When did you begin to self harm and why?

I started when I was twelve and I'm turning fourteen March 1st. When I started it was because at the time I felt like my friends didn't really wanna be friends with me anymore and I had lots of family issues. I also thought I was ugly, fat, and worthless.

The week I started was one of the worst weeks of my life. One of my great great uncles died, and my friends were all excited about how they all got to be in each other's new classes for the marking period and my first legit crush said he wouldn't date girls with glasses, which was me.

Then everyone found out I had a crush on him and they made me look like a freakish stalker. They all told him, asking if he liked me back and he said no so many times that after that he wouldn't even look at me anymore because he thought I asked all of them to ask him when one out of like ten of them I said could ask him because she was one of his best friends.

Then in one of my classes we were watching a movie for fun so for some stupid reason I wrote down a list of everything I hated about myself the day I found out he hated me. The list took four notebook pages front and back.
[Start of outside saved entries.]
Si 9.49 9.531 6
Si 6.257 12.75 6
Si 12.696 12.75 6
Si 5.51 2.3 6.67
Si 11.949 2.3 6.67
Si 2.277 5.519 6.67
Si 8.715 5.519 6.67
Si 5.482 8.739 6.67
Si 11.921 8.739 6.67
Si 2.249 11.958 6.67
Si 8.688 11.958 6.67
W 1.479 1.485 7.322
W 7.918 1.485 7.322
W 4.685 4.705 7.322
W 11.123 4.705 7.322
W 1.451 7.924 7.322
W 7.89 7.924 7.322
W 4.657 11.144 7.322
W 11.096 11.144 7.322
Si 3.887 0.671 7.973
Si 10.326 0.671 7.973
Si 0.654 3.89 7.973
Si 7.093 3.89 7.973
Si 3.86 7.109 7.973
Si 10.299 7.109 7.973
Si 0.626 10.329 7.973
Si 7.065 10.329 7.973
Si 3.085 3.098 8.643
Si 9.524 3.098 8.643
Si 6.29 6.317 8.643
Si 12.729 6.317 8.643
Si 3.057 9.537 8.643
Si 9.496 9.537 8.643
Si 6.263 12.756 8.643
Si 12.702 12.756 8.643
W 5.493 2.283 9.294
W 11.932 2.283 9.294
W 2.26 5.503 9.294
W 8.699 5.503 9.294
W 5.465 8.722 9.294
W 11.904 8.722 9.294
W 2.232 11.941 9.294
W 8.671 11.941 9.294
Si 1.462 1.469 9.946
Si 7.901 1.469 9.946
Si 4.668 4.688 9.946
Si 11.107 4.688 9.946
Si 1.435 7.907 9.946
Si 7.874 7.907 9.946
Si 4.64 11.127 9.946
Si 11.079 11.127 9.946
Si 3.893 0.676 10.616
Si 10.332 0.676 10.616
Si 0.66 3.896 10.616
Si 7.099 3.896 10.616
Si 3.866 7.115 10.616
Si 10.304 7.115 10.616
Si 0.632 10.335 10.616
Si 7.071 10.335 10.616
W 3.062 3.1 11.239
W 12.734 6.308 11.241
W 9.523 3.106 11.265
W 6.275 6.3 11.28
W 3.058 9.517 11.279
W 9.495 9.524 11.293
W 6.264 12.753 11.332
W 12.689 12.752 11.292
Si 5.476 2.303 11.844
Si 11.924 2.314 11.863
Si 2.272 5.519 11.918
Si 8.704 5.519 11.855
Si 11.922 8.716 11.929
Si 2.235 11.926 11.874
Si 8.677 11.929 11.894
Si 5.461 8.692 11.98
Si 4.652 4.69 12.617
Si 1.45 7.91 12.633
Si 7.862 7.907 12.632
Si 4.656 11.096 12.621
Si 11.094 11.133 12.607
Si 1.477 1.474 12.685
Si 7.931 1.494 12.701
Si 11.101 4.687 12.77
W 3.886 0.683 13.153
W 10.341 0.708 13.153
W 0.681 3.923 13.167
W 7.112 3.907 13.151
W 3.881 7.106 13.234
W 10.328 7.135 13.157
W 0.656 10.349 13.211
W 7.095 10.32 13.23
Si 3.03 3.01 13.917
Si 9.505 3.061 13.889
Si 12.667 6.29 13.883
Si 12.701 12.748 13.931
Si 6.248 12.725 13.996
Si 9.485 9.494 14.077
Si 6.2 6.237 14.165
Si 3.016 9.414 14.18
Si 5.56 2.309 14.264
Si 12.166 2.27 14.317
Si 8.71 5.581 14.285
Si 2.375 11.906 14.335
Si 8.776 11.972 14.368
Si 2.353 5.517 14.477
Si 11.968 8.882 14.505
Si 5.609 8.79 14.599
W 4.689 4.475 15.201
W 1.334 7.794 15.215
W 8 7.799 15.243
W 4.658 11.188 15.19
W 11.098 11.336 15.204
H 0.284 0.47 16.484
H 10.551 1.183 16.501
H 10.618 8.442 16.507
H 5.816 1.983 16.729
C 12.268 12.702 16.735
H 6.569 0.143 16.829
C 10.952 0.212 16.78
H 3.892 0.733 16.789
C 5.377 2.97 16.834
H 7.195 4.258 16.784
H 1.536 5.203 16.847
H 12.037 6.344 16.82
C 9.638 8.114 16.83
H 9.831 5.882 16.894
C 1.387 6.273 16.945
C 6.126 4.186 16.958
C 9.219 6.773 17.01
C 0.098 6.869 16.969
C 5.681 12.335 16.963
C 4.289 12.645 16.971
H 3.169 2.571 17.123
C 4.004 3.267 17.113
C 8.538 8.975 17.149
H 8.58 10.055 17.113
H 3.437 7.194 17.226
C 2.359 7.312 17.204
H 6.745 10.407 17.217
H 0.394 10.78 17.25
C 5.81 10.939 17.187
C 12.354 11.348 17.171
C 3.563 11.443 17.236
C 0.26 8.251 17.276
C 10.139 11.986 17.272
C 5.213 5.22 17.35
C 7.865 6.8 17.435
C 1.643 8.525 17.433
H 12.33 8.947 17.429
C 4.504 10.379 17.367
H 2.485 11.39 17.351
C 3.926 4.638 17.465
C 7.435 8.15 17.522
C 11.038 10.91 17.523
H 9.076 12.012 17.499
H 5.437 6.26 17.553
H 4.282 9.341 17.593
H 2.075 9.473 17.722
H 7.313 5.934 17.752
H 3.059 5.127 17.872
H 6.464 8.473 17.881
H 10.77 9.974 17.999

A slab (C30H30Si80W38), relaxed in rev-vdW-DF2 with the first 64 atoms held:
178
Lattice="12.8777 0 0 -0.055 12.8776 0 0 0 27.5" pbc="T T F"
Si 3.079 3.092 6
Si 9.518 3.092 6
Si 6.285 6.311 6
Si 12.723 6.311 6
Si 3.051 9.531 6
Si 9.49 9.531 6
Si 6.257 12.75 6
Si 12.696 12.75 6
Si 5.51 2.3 6.67
Si 11.949 2.3 6.67
Si 2.277 5.519 6.67
Si 8.715 5.519 6.67
Si 5.482 8.739 6.67
Si 11.921 8.739 6.67
Si 2.249 11.958 6.67
Si 8.688 11.958 6.67
W 1.479 1.485 7.322
W 7.918 1.485 7.322
W 4.685 4.705 7.322
W 11.123 4.705 7.322
W 1.451 7.924 7.322
W 7.89 7.924 7.322
W 4.657 11.144 7.322
W 11.096 11.144 7.322
Si 3.887 0.671 7.973
Si 10.326 0.671 7.973
Si 0.654 3.89 7.973
Si 7.093 3.89 7.973
Si 3.86 7.109 7.973
Si 10.299 7.109 7.973
Si 0.626 10.329 7.973
Si 7.065 10.329 7.973
Si 3.085 3.098 8.643
Si 9.524 3.098 8.643
Si 6.29 6.317 8.643
Si 12.729 6.317 8.643
Si 3.057 9.537 8.643
Si 9.496 9.537 8.643
Si 6.263 12.756 8.643
Si 12.702 12.756 8.643
W 5.493 2.283 9.294
W 11.932 2.283 9.294
W 2.26 5.503 9.294
W 8.699 5.503 9.294
W 5.465 8.722 9.294
W 11.904 8.722 9.294
W 2.232 11.941 9.294
W 8.671 11.941 9.294
Si 1.462 1.469 9.946
Si 7.901 1.469 9.946
Si 4.668 4.688 9.946
Si 11.107 4.688 9.946
Si 1.435 7.907 9.946
Si 7.874 7.907 9.946
Si 4.64 11.127 9.946
Si 11.079 11.127 9.946
Si 3.893 0.676 10.616
Si 10.332 0.676 10.616
Si 0.66 3.896 10.616
Si 7.099 3.896 10.616
Si 3.866 7.115 10.616
Si 10.304 7.115 10.616
Si 0.632 10.335 10.616
Si 7.071 10.335 10.616
W 3.073 3.103 11.226
W 9.512 3.102 11.226
W 6.284 6.305 11.284
W 12.723 6.304 11.284
W 3.057 9.523 11.291
W 9.497 9.526 11.293
W 6.256 12.755 11.311
W 12.693 12.756 11.302
Si 5.481 2.314 11.847
Si 11.924 2.31 11.851
Si 8.703 5.516 11.947
Si 2.232 11.933 11.869
Si 8.669 11.935 11.878
Si 2.263 5.512 11.953
Si 5.467 8.698 11.965
Si 11.908 8.696 11.97
Si 4.655 4.699 12.618
Si 11.095 4.7 12.61
Si 1.439 7.899 12.636
Si 7.877 7.902 12.636
Si 4.655 11.122 12.621
Si 11.098 11.125 12.619
Si 1.48 1.502 12.666
Si 7.922 1.499 12.661
W 3.882 0.7 13.115
W 10.321 0.703 13.129
W 0.684 3.905 13.164
W 7.123 3.913 13.155
W 3.876 7.113 13.224
W 10.316 7.115 13.224
W 0.638 10.336 13.199
W 7.082 10.339 13.2
Si 3.02 3.029 13.92
Si 9.447 3.041 13.915
Si 12.691 12.752 13.932
Si 3.037 9.493 14.047
Si 9.489 9.49 14.046
Si 6.235 12.739 13.96
Si 6.23 6.239 14.144
Si 12.671 6.241 14.137
Si 5.606 2.316 14.262
Si 11.999 2.342 14.277
Si 2.315 11.998 14.312
Si 8.783 11.972 14.335
Si 2.36 5.561 14.549
Si 8.778 5.585 14.534
Si 5.529 8.869 14.551
Si 11.983 8.869 14.572
W 4.684 4.498 15.192
W 11.093 4.532 15.178
W 1.439 7.919 15.223
W 7.857 7.948 15.222
W 4.596 11.333 15.224
W 11.102 11.343 15.224
H 4.293 1.235 16.028
H 10.297 1.126 16.188
H 0.097 0.65 16.411
H 1.66 10.525 16.485
H 7.602 10.568 16.461
C 4.487 0.32 16.563
C 10.762 0.262 16.643
H 6.733 0.215 16.669
H 3.814 8.923 16.681
H 10.011 9.355 16.671
C 12.107 12.872 16.715
C 1.647 9.5 16.828
C 7.783 9.563 16.82
H 6.136 2.34 16.947
H 7.053 4.838 16.933
C 2.794 8.648 16.917
C 9.052 8.927 16.921
C 5.709 12.633 16.856
C 5.518 3.23 17.005
H 0.557 4.856 16.969
H 12.398 2.396 17.072
C 11.826 3.313 17.061
C 6.013 4.562 17.059
C 12.38 4.623 17.069
C 3.422 12.322 17.05
H 2.355 12.537 17.071
H 3.404 2.45 17.203
H 9.682 2.624 17.224
C 4.099 3.28 17.157
C 10.406 3.429 17.164
C 11.299 5.559 17.199
H 11.399 6.637 17.213
C 6.786 8.604 17.197
C 0.504 8.734 17.213
C 10.012 12.041 17.231
C 3.721 4.628 17.326
C 10.082 4.804 17.262
C 4.898 5.446 17.265
H 5.725 8.789 17.316
H 12.364 9.089 17.302
C 12.271 11.611 17.34
H 9.077 5.168 17.422
H 4.952 6.523 17.367
C 2.355 7.389 17.36
C 8.845 7.606 17.358
H 8.943 11.981 17.404
H 2.696 4.91 17.525
C 0.951 7.426 17.534
C 7.451 7.393 17.521
C 5.476 11.402 17.522
H 3.002 6.581 17.616
H 9.629 6.926 17.62
H 0.333 11.176 17.642
C 4.077 11.209 17.641
C 10.987 11.101 17.662
H 6.993 6.512 17.945
H 0.354 6.637 17.964
H 6.225 10.781 17.989
H 10.793 10.206 18.243
H 3.6 10.407 18.189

I went home that day and thought about it so I broke the razor off of my pencil sharpener just in case. But I never used it. I ended up breaking paper clips and booby pins to scratch to bleeding point. The first time I actually did it was after Before You Exit's radio Disney takeover when I started thinking they would never love me, no one could. So I made four scratches. Within a week my grandpa saw them and my friend Brianna saw them. I had nothing to hide the scratches with.